When dealing with your taxes, it is important to be cautious of small mistakes that could break the rules and result in a tax audit, tax problems or some involvement by the IRS. However, the IRS is also responsible for following rules that are set for them as well.
Ratified in 2014, the IRS issued a Taxpayer Bill Of Rights which lists the rights of a Taxpayer by way of the tax code, giving a better understanding of what the IRS can and cannot do.

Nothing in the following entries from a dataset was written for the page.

According to r2SCAN-D4//ωB97X-D3(BJ), the gas-phase dissociation PCl2(OEt) → PCl2 + OEt (remark: not checked against measurements; a structure keeps a stray imaginary mode) has a bond dissociation energy at 0 K of 3.45 eV.

According to B2GP-PLYP-D3(BJ)//ωB97X-D3(BJ), the unimolecular gas-phase decomposition of MgCl(SH) to MgCl + SH (remark: not checked against measurements) has a bond dissociation energy at 0 K of 3.45 eV.

At the r2SCAN-D4//ωB97X-D3(BJ) level, C<sub>5</sub>F<sub>12</sub> → CF<sub>3</sub>CF<sub>2</sub>CFCF<sub>2</sub>CF<sub>3</sub> + F (gas phase) (parent molecule: perfluoropentane) (remark: not checked against measurements) shows a bond dissociation energy at 0 K of 4.66 eV.

According to ωB97M-V//ωB97X-D3(BJ), the unimolecular gas-phase decomposition of Co(CO)<sub>2</sub>(NO)(N<sub>2</sub>) to Co(CO)<sub>2</sub>(NO) + N<sub>2</sub> (remark: not checked against measurements; spin-contaminated) has a bond dissociation energy at 0 K of 0.45 eV.

According to r2SCAN-D4//ωB97X-D3(BJ), the gas-phase dissociation RhCl2(NH2) → RhCl2 + NH2 (remark: not checked against measurements; a ground state's spin is unsure) has a bond dissociation energy at 0 K of 2.31 eV.

According to ωB97M-V//ωB97X-D3(BJ), the gas-phase dissociation Y(SMe)3 → Y(SMe)2 + SMe (remark: not checked against measurements) has a bond dissociation energy at 0 K of 3.87 eV.

According to B2GP-PLYP-D3(BJ)//ωB97X-D3(BJ), the gas-phase dissociation InF(NH2)2 → In(NH2)2 + F (remark: not checked against measurements) has a bond dissociation energy at 0 K of 4.85 eV.

At the PBE0-D3(BJ)//ωB97X-D3(BJ) level, the gas-phase dissociation AlMe(NH2) → AlMe + NH2 (remark: not checked against measurements) shows a bond dissociation energy at 0 K of 3.03 eV.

NerdWallet provides the following list of fundamental Taxpayer rights that you should be aware of when dealing with the IRS:
- The Right to Be Informed;
- The Right to Quality Service;
- The Right to Pay No More than the Correct Amount of Tax;
- The Right to Challenge the IRS’s position and Be Heard;
- The Right to Appeal an IRS Decision in an Independent Forum;
- The Right to Finality;
- The Right to Privacy;
- The Right to Confidentiality;
- The Right to Retain Representation; and
- The Right to a Fair and Just Tax System.
“The first principle here is, these aren’t rights that are granted by the IRS, but they’re simply recognized by the IRS, and they all come down from the law that’s either made by Congress or made by the courts,” says Fred Daily, a tax attorney in St. Petersburg, Florida.
Although taxpayers have the advantage to these rights, there are still limitations. They may help you defend yourself in a conflict, however, it is not effective when resolving problems with a specific IRS employee.